Daniel Sumegi as the lecherous, vain Judge Turpin displays a gorgeously rich baritone whilst Genevieve Kingsford has a sweet soprano which aptly suits the Victorian damsel in distress. As the fraudulent Italian conman Adolfo Pirelli, a comic Barber of Seville type, Tod Strike’s physical and musical dexterity  provides a lovely contrast to Anthony Warlow’s dark and burnished vocals.

A special mention must be made of Debra Byrne as a beggar woman who can in the same tune rise from a hideous cackle to a glorious soprano.

Occupying about quarter of the stage area in a corner quadrant was the small orchestra ably conducted by musical theatre veteran Vanessa Scammell.

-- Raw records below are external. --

Surrogate-model predictions:

K2PuF7 (C2/c) | ML-r²SCAN+U+rVV10 | CB1–CB2 separation within the CBM spin channel: 0.01 eV
Ca2NiF6 (P42/mnm) | ML-r²SCAN+U | CB1–CB2 separation within the CBM spin channel: 0.00 eV
HgOsCl6 (C2/m) | ML-r²SCAN+rVV10 | CB1–CB2 separation within the CBM spin channel: 0.03 eV
Fr2LiCuF6 (Fm-3m) | ML-r2SCAN | CB1–CB2 separation within the CBM spin channel: 0.01 eV
As16H32Co3N6O16S2 (P-1) | ML-r²SCAN+rVV10 | CB1–CB2 separation within the CBM spin channel: 0.19 eV
K2AsPuS4 (P2/m) | ML-r²SCAN+rVV10 | CB1–CB2 separation within the CBM spin channel: 0.06 eV
K2CrVSe4 (P2/m) | ML-r2SCAN | CB1–CB2 separation within the CBM spin channel: 0.59 eV
CoNpCl6 (P-31m) | ML-r²SCAN+U+rVV10 | CB1–CB2 separation within the CBM spin channel: 0.03 eV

According to ML-r2SCAN+rVV10, C15H12F2O2 in #2 has a bulk modulus B_0 of 12.5 GPa.

According to ML-r2SCAN, Sc33Ga4Cu27Sn8 in #65 has a plasma frequency ω_p of 2.15 eV.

the DyTaB4 (11-23) surface (P6/mmm) was studied in ML-r2SCAN meta-GGA, where its adsorption energy of H by r2SCAN equals -1.19 eV.
Within ML-RPBE, the PtAu3Ga8 (111) surface (Pm-3m) is found to have an adsorption energy of OOH by RPBE of 3.29 eV.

* Sr₈Co₈O₂₃ in Fmm2, No. 42: ML-r2SCAN+U universal anisotropy index A^U 0.30
* Ca₂MnHfS₅ in Cmc2₁, No. 36: ML-r2SCAN+rVV10 universal anisotropy index A^U 1.25
* Ca₃Zn₈ in Immm, No. 71: ML-DFT (r2SCAN) universal anisotropy index A^U 1.03
* C₆H₁₆Ag₂Br₄N₂ in P2₁/c, No. 14: ML-r2SCAN+rVV10 universal anisotropy index A^U 0.92
* Ti₃Nb₅VSn₃Ru₃ in R-3m, No. 166: ML-DFT (r2SCAN) universal anisotropy index A^U 0.140
* TbCo3Si2 in P6/mmm: ML-DFT (r2SCAN) universal anisotropy index A^U 0.054
* C₁₀H₈O₆Zn in C2/c, No. 15: ML-r2SCAN+rVV10 universal anisotropy index A^U 5.2
* Gd₂O₂(CN₂) in P-3m1, No. 164: ML-DFT (r2SCAN) universal anisotropy index A^U 5.9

According to ML-r2SCAN+D3, Si–As–Sb–Te glass (9 at.% Si, 24 at.% As, 33 at.% Sb and 34 at.% Te) (remark: a learned potential made the glass) has an energy of formation of 0.05 eV/atom.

The fact that the positioning of the orchestra did not swamp the vocals was in part due to Scammell’s nuanced orchestra as well as by the sound design headed up by Emily Adams.

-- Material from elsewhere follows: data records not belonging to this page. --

ML-r2SCAN with HSE06's shift gives melt-quenched amorphous HfSrOxNy (Hf:Sr = 92:8, O:N = 34:66) (remark: a learned potential made the glass; this method failed a lab check) a predicted Tauc gap of 2.97 eV.
ML-r2SCAN predicts that TiNi on amorphous ZrO2 (remark: a learned potential made the glass; this method failed a lab check) has an effective work function of 3.83 eV.
ML-r2SCAN predicts that the (01-12) Zr4Al2InRu4Au2 surface (P3m1, No. 156) has a work function of 4.10 eV.
ML-r2SCAN gives the (110) half-Heusler ScPtBi surface a work function of 3.86 eV.
ML-BEEF-vdW, on RPBE's structures predicts that the (10-11) surface of La2MnCu3 (R-3m) has an adsorption energy of CO by BEEF-vdW of -1.70 eV.
ML-r2SCAN+rVV10 gives C7H5RuN6S (P2_1/c, No. 14) a hole mass of 9.8 m_e.
ML-r2SCAN with HSE06's shift predicts that melt-quenched amorphous Te0.6Ge0.22Al0.18O1.91 (remark: a learned potential made the glass; this method failed a lab check) has a predicted Tauc gap of 3.84 eV.
ML-r2SCAN+rVV10 gives Si8H11FO2Se (P-1, No. 2) an electron effective mass of 1.81 electron masses.
ML-r2SCAN+rVV10 gives AuIn2(111)/single-layer ZrNCl a unrelaxed work of separation of 0.29 J/m².
ML-r2SCAN+rVV10 predicts that the Ti-terminated 211 MAX-structured Ti2AlN(0001)–V(110) interface (remark: this method failed a lab check) has a work of separation of 5.01 J/m².
ML-r2SCAN predicts that SrPt2As2 (P-3m1, No. 164) has a predicted band gap of 0.00 eV.
ML-HSE06 predicts that N14H20IrSi2 (P2_1, No. 4) has a predicted band gap of 2.24 eV.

{"formula": "CaMg2Cu9", "sg": "P63/mmc, No. 194", "xc": "ML-DFT (r2SCAN)", "G [GPa]": 44.9}
{"formula": "Hf6Ta3Ga4C6", "sg": "P-3m1", "xc": "ML-DFT-PBEsol", "G [GPa]": 121}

Estimates, from a fitted model

# ML-estimated thermal conductivity [W/(m K)]; ML-estimated bulk modulus B [gigapascals]; ML-estimated average atomic volume [Å³]; ML-estimated Debye temperature θ_D [kelvin]; ML-estimated formation enthalpy [eV atom⁻¹]
Cd₀.₄Mn₀.₆Te: 1.63 36.8 31.0 170 -0.48
LaMg2Sb2 (P-3m1): 4.01 44.9 29.7 260 -0.84
Cu1 Ga2 S4: 3.14 60 19.81 310 -0.78
Zn₀.₉₆Ga₀.₀₄S: 11.2 77 19.81 340 -1.04
La2Au2Hg0.9Bi0.1: 7.2 69 25.9 150 -0.78
Mn8RuS8: 2.26 68 18.58 320 -0.92
NdSb₁.₁₅Te₀.₈₅ (P4/nmm, #129): 11.9 64 29.0 230 -1.28
Cl2 Mg1 O6: 2.50 21.3 14.12 310 -0.68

A fitted model's guesses for possibly hypothetical materials:

Crystal & Symmetry & Functional & Result \\
\hline
Y2CoGeO6 & P21/c & ML-HSE06 & optical permittivity ε_opt 4.1 \\
monoclinic KNaCd3O4 & No. 8 & ML-r2SCAN & optical dielectric constant calculated with r2SCAN 4.4 \\
triclinic NiW2O6 & No. 1 & ML-PBEsol+U & optical permittivity ε_opt 9 \\
cubic MgSc2O4 & No. 227 & ML-r2SCAN & optical permittivity ε_opt 3.7 \\
orthorhombic ScAgBi2TeS7 & No. 19 & ML-r2SCAN & optical permittivity ε_opt 10 \\
orthorhombic Ba4TeSe3 & No. 47 & ML-r2SCAN & optical permittivity ε_opt 4.9 \\
tetragonal Dy2Zn2SiO7 & No. 95 & ML-HSE06 & optical permittivity ε_opt 3.4 \\
monoclinic Mg2HgS3 & No. 9 & ML-r2SCAN and r2SCAN+rVV10 & optical permittivity ε_opt 4.9 \\
tetragonal Ti2Cr4Pb2SeO15 & No. 121 & ML-r2SCAN & optical dielectric constant calculated with r2SCAN 7.0 \\
triclinic CuZn2(PO4)2 & No. 2 & ML-HSE06 & optical permittivity ε_opt 3.0 \\
orthorhombic La2Y3H10Br3Cl2 & No. 36 & ML-r2SCAN and r2SCAN+rVV10 & optical permittivity ε_opt 5.0 \\
rhombohedral V3MnO6 & No. 146 & ML-HSE06 & optical permittivity ε_opt 6.6 \\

- hafnium titanium germanide (Hf2TiGe2) [Amm2]: ML-r²SCAN ħω_p 2.97 eV
- amorphous Sr0.8Al0.2O1.1 on monolayer MoS2: ML-r²SCAN with hybrid band edges (remark: a learned potential made the glass; this method failed a lab check) electron tunneling barrier 3.27 eV
- lithium nickel oxide (LiNi12O13) [R-3]: ML-r²SCAN bulk modulus K 203 GPa
- AgZn2AlS4 [Pc]: ML-r²SCAN, averaged at 300 K, over all directions average effective mass of holes 1.53 m0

| formula | space group | theory | remark | top zone-centre optical mode [cm^-1] |
|---|---|---|---|---|
| cubic YKNa2F6 | Fm-3m | ML-r2SCAN | without LO-TO splitting | 488 |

tetragonal Li₅CsO₂Se (No. 123) by ML-DFT-r2SCAN -> conduction-band effective mass 0.47 m_e
orthorhombic NiFe₂SnO₆ (No. 58) by ML-r2SCAN+U -> conduction-band effective mass 7.4 m_e
rhombohedral AgRhSeS (No. 160) by ML-DFT-r2SCAN -> conduction-band effective mass 0.29 m_e
monoclinic Li₃Sc(BO₃)₂ (No. 14) by ML-DFT-r2SCAN -> conduction-band effective mass 3.6 m_e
Task: estimate the ML-r²SCAN+rVV10 result for hexagonal CdSe(11-20) with an orthorhombic BaPd(010) overlayer (remark: this method failed a lab check).
Answer: work of interfacial separation 1.0 J/m^2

# Properties predicted by machine learning for possibly hypothetical materials (not simulated directly)

amorphous SiO2/HfO2 with an oxide layer of 50% Lu and 50% Sc was studied in ML-r2SCAN meta-GGA (remark: a learned potential made the glass; this method failed a lab check; the HfO2 is largely crystalline), where its shift in threshold voltage equals -0.188 V. an amorphous SiO2/HfO2 stack with an oxide layer whose cations are 75% strontium and 25% beryllium was studied in ML-r2SCAN meta-GGA (remark: a learned potential made the glass; this method failed a lab check; the HfO2 is largely crystalline), where its shift in threshold voltage equals -0.956 V. Within ML-r2SCAN meta-GGA, an amorphous SiO2/HfO2 stack with an oxide layer whose cations are 75% vanadium and 25% tungsten (remark: a learned potential made the glass; this method failed a lab check; the HfO2 is largely crystalline) is found to have a shift in threshold voltage of -0.221 V. Within ML-r2SCAN meta-GGA, an amorphous SiO2/HfO2 stack with an oxide layer whose cations are 50% cerium and 50% sodium (remark: a learned potential made the glass; this method failed a lab check; the HfO2 is largely crystalline) is found to have a shift in threshold voltage of -0.973 V.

Given that Charlotte Lane’s set design had a chunk of its space sacrificed to the orchestra it nonetheless comfortably encompassed the various large choral ensembles and principals in its split level design.

Designed as a Victorian Gothic mansion, though static, various back projections and clever use of props meant that we were viewing was a full theatrical production.

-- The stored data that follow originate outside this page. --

Crystal; Method; Remark; Total dielectric constant (electronic + ionic)
amorphous In78Ga14Sn8 oxide; ML-r2SCAN meta-GGA; a learned potential made the glass; 15.6
amorphous Hf49Ti34Al17 oxide; ML-r2SCAN meta-GGA; a learned potential made the glass; 19.9
amorphous Ta₂O₅–SrO (70.9 mol% Ta₂O₅, 29.1 mol% SrO); ML-r2SCAN meta-GGA; a learned potential made the glass; 17.8
amorphous La₂O₃–ZrO₂–SiO₂ (30.7 mol% La₂O₃, 36.6 mol% ZrO₂, 32.7 mol% SiO₂); ML-r2SCAN meta-GGA; a learned potential made the glass; 19.1
amorphous Al₀.₆Zr₀.₄O₀.₉₄N₀.₅₁; ML-r2SCAN meta-GGA; a learned potential made the glass; 16.4
amorphous HfO₂–Ta₂O₅–Al₂O₃–ZrO₂ (56.4 mol% HfO₂, 21.5 mol% Ta₂O₅, 12.8 mol% Al₂O₃, 9.4 mol% ZrO₂); ML-r2SCAN meta-GGA; a learned potential made the glass; 17.2
amorphous Ta₅₃Te₃₁Se₁₆ (at.%); ML-r2SCAN meta-GGA; a learned potential made the glass; 19.2
amorphous Ti35Ni25Lu24B16 oxide; ML-r2SCAN meta-GGA; a learned potential made the glass; 16.4
amorphous SiO₂–GeO₂–Al₂O₃ (88.3 mol% SiO₂, 10.2 mol% GeO₂, 1.5 mol% Al₂O₃); ML-r2SCAN meta-GGA; a learned potential made the glass; 3.99
amorphous Y71Hf22Ga7 oxide; ML-r2SCAN meta-GGA; a learned potential made the glass; 18.6
amorphous Si63Ni24Ge13 oxide; ML-r2SCAN meta-GGA; a learned potential made the glass; 5.06
amorphous Si52Zr48 oxynitride with 12% N; ML-r2SCAN meta-GGA; a learned potential made the glass; 11.6
amorphous SiO₂–B₂O₃–MgO (83.9 mol% SiO₂, 7.5 mol% B₂O₃, 8.6 mol% MgO); ML-r2SCAN meta-GGA; a learned potential made the glass; 4.12
amorphous HfO₂–Bi₂O₃–ZrO₂ (58.6 mol% HfO₂, 14.9 mol% Bi₂O₃, 26.4 mol% ZrO₂); ML-r2SCAN meta-GGA; a learned potential made the glass; 22.7
amorphous Si₀.₆₃Ba₀.₂₁La₀.₁₆O₁.₄N₀.₂₁; ML-r2SCAN meta-GGA; a learned potential made the glass; 10.5
amorphous Zr₀.₄₃Al₀.₃₇La₀.₂O₀.₇₅N₀.₆₄; ML-r2SCAN meta-GGA; a learned potential made the glass; 21.4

{"compound": "Ga₅Zr", "space_group": "P4/mmm", "method": "ML-r2SCAN", "lightness (L*)": 88}
{"compound": "NaSr₂AlSF₁₄", "space_group": "Immm", "method": "ML-r2SCAN + spin-orbit coupling", "coefficient α of the linear-in-k spin splitting in the conduction band [eV Å]": 0.000}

Predictions of a model fitted to DFT for possibly hypothetical materials (not calculations).

- TbTaO4(110) slab in C2/m, monoclinic, from the bulk band edges: ML-HSE06 hybrid DFT (remark: 4f levels left out) ionization energy 7.40 eV
- AcGd3As9P3N24 in P4/m, (110) surface, from the bulk band edges: ML-HSE06 hybrid DFT ionization energy 5.64 eV
- Cs$_{2}$Se$_{2}$O$_{7}$ in P1, (011) surface plane, from the bulk band edges: ML-HSE06 hybrid DFT ionization energy 7.90 eV
- YCrO3 in Pnma, (001) surface, from the bulk band edges: ML-r²SCAN+U ionization energy 5.14 eV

Estimates, from a fitted model

For each compound: ML-estimated incompressibility [GPa]; ML-estimated Debye temperature [kelvins]; ML-estimated atomic volume Ω [Å³]; ML-estimated thermal conductivity k [W/(m K)]; ML-estimated melting point [K]
Ba₂.₄₉Ca₀.₅₁Li₀.₉₄O₀.₀₄Bi 18.1 138 42.2 0.64 1000
B₂SbO₄ 38.8 379 12.10 4.44 900
TiGe 135 473 16.14 7.8 1800
Cr₆Co₃TiEuTe₁₅ 50.0 206 24.0 1.19 1200
Ba2CaEr2(ZnO4)2 117 374 14.57 1.55 1900
Ti3Na (P6322) 60 340 20.4 15.1 1300
Ti₂Zr (Fd3̄m, No. 227) 99 287 19.57 15.0 1700
TbO9Cl3 30.9 265 14.66 1.69 560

Values estimated by a neural network for real and hypothetical materials.

Calculations on Fm$\bar{3}$m hafnium oxide (111)/P6$_3$/mmc potassium antimonide (0001) with ML-r2SCAN+rVV10 with HSE06 band edges yield a valence offset (film less substrate) of -4.86 eV. Calculations on P2$_1$/m hexaindium heptasulfide (101)/P2$_1$/c Ag$_2$SiS$_3$(001) with ML-r2SCAN+rVV10 with HSE06 band edges yield a valence offset (film less substrate) of 0.91 eV. Calculations on Fm$\bar{3}$m potassium hydride (100)/P6$_3$mc gallium nitride (11$\bar{2}$0) with ML-r2SCAN+rVV10 with HSE06 band edges yield a valence offset (film less substrate) of -1.80 eV. Calculations on Fd$\bar{3}$m zinc gallate (100)/P6$_3$/mmc CaIn$_2$P$_2$(10$\bar{1}$0) with ML-r2SCAN+rVV10 with HSE06 band edges yield a valence offset (film less substrate) of -4.36 eV. With ML-r2SCAN+rVV10 with HSE06 band edges, we obtain for P2$_1$2$_1$2$_1$ silver metagermanate (001)/P$\bar{4}$m2 Ga$_2$AsP(100) [zincblende (110)] a valence offset (film less substrate) of -0.88 eV. Calculations on F-43m InSb(100) on R-3m RbHoSe2(11-20) with ML-r2SCAN+rVV10 with HSE06 band edges (remark: 4f levels left out) yield a valence offset (film less substrate) of 1.59 eV. With ML-r2SCAN+rVV10 with HSE06 band edges, we obtain for Fddd scandium(III) sulfide (001)/Pca2$_1$ hafnium oxide (100) a valence offset (film less substrate) of 2.56 eV. Calculations on Fm$\bar{3}$m barium selenide (100)/Pnma strontium hafnate (101), coincidence cell 2 with ML-r2SCAN+rVV10 with HSE06 band edges yield a valence offset (film less substrate) of 2.23 eV.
Estimates, from a fitted model

# ML-estimated volume per atom [Å³ per atom]; ML-estimated melting temperature T_m [K]; ML-estimated Debye temperature [K]; ML-estimated total thermal conductivity [W m⁻¹ K⁻¹]
NaCuAlO3 = 11.77, 1500, 465, 4.3
GdZnAg2 (Fm-3m) = 19.89, 1100, 183, 18
Cs5Na2NdF10 = 21.3, 1000, 209, 0.61
K3MoF6 = 17.59, 1100, 290, 1.7
CaSbNO2 = 15.56, 1300, 327, 3.2
GeP2H17C6Cl3S2 = 12.61, 350, 216, 1.6
CuSi3GeO9 = 12.41, 1500, 510, 4.3
Rb5Sb2BrO2F12 = 18.86, 780, 190, 0.61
Output of a DFT surrogate for possibly hypothetical materials (not calculations):

Calculations on CuO4Sr3 [R-3c, rhombohedral] with ML-r2SCAN+U yield a predicted energy band gap of 1.67 eV.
{"compound": "InGa2VS6", "space_group": "C2/c", "system": "at 300 K", "method": "ML-r²SCAN", "phonon thermal diffusivity [mm²/s]": 1.3}
{"compound": "Fe(SeO4)Br", "space_group": "C2/c", "method": "ML-r2SCAN+U and HSE06", "reflectance R (hν < Eg)": 0.10}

This production was deftly directed by Theresa Borg, who despite a large cast was able to delineate each character’s qualities and eccentricities in the way that the D’Oyly Carte Opera Company  exploited their talented ensemble in Gilbert and Sullivan productions.

Navigating the obstacles of a small set with various steps and ladders the choreographer Jo-Anne Robinson nevertheless rose to the challenge with the principals

scuttling up and down a ladder to the barber shop, sliding into the set itself and creating a banquet table full of characters.

SWEENEY TODD played the ICC Theatre between Thursday 13th and Sunday 16th June, 2019.

This was a highly enjoyable and polished  production and I am at a loss as to why it had a cruelly short four day season.

I hope it returns in the near future in a more traditional theatre venue which would further amplify this production’s fine qualities.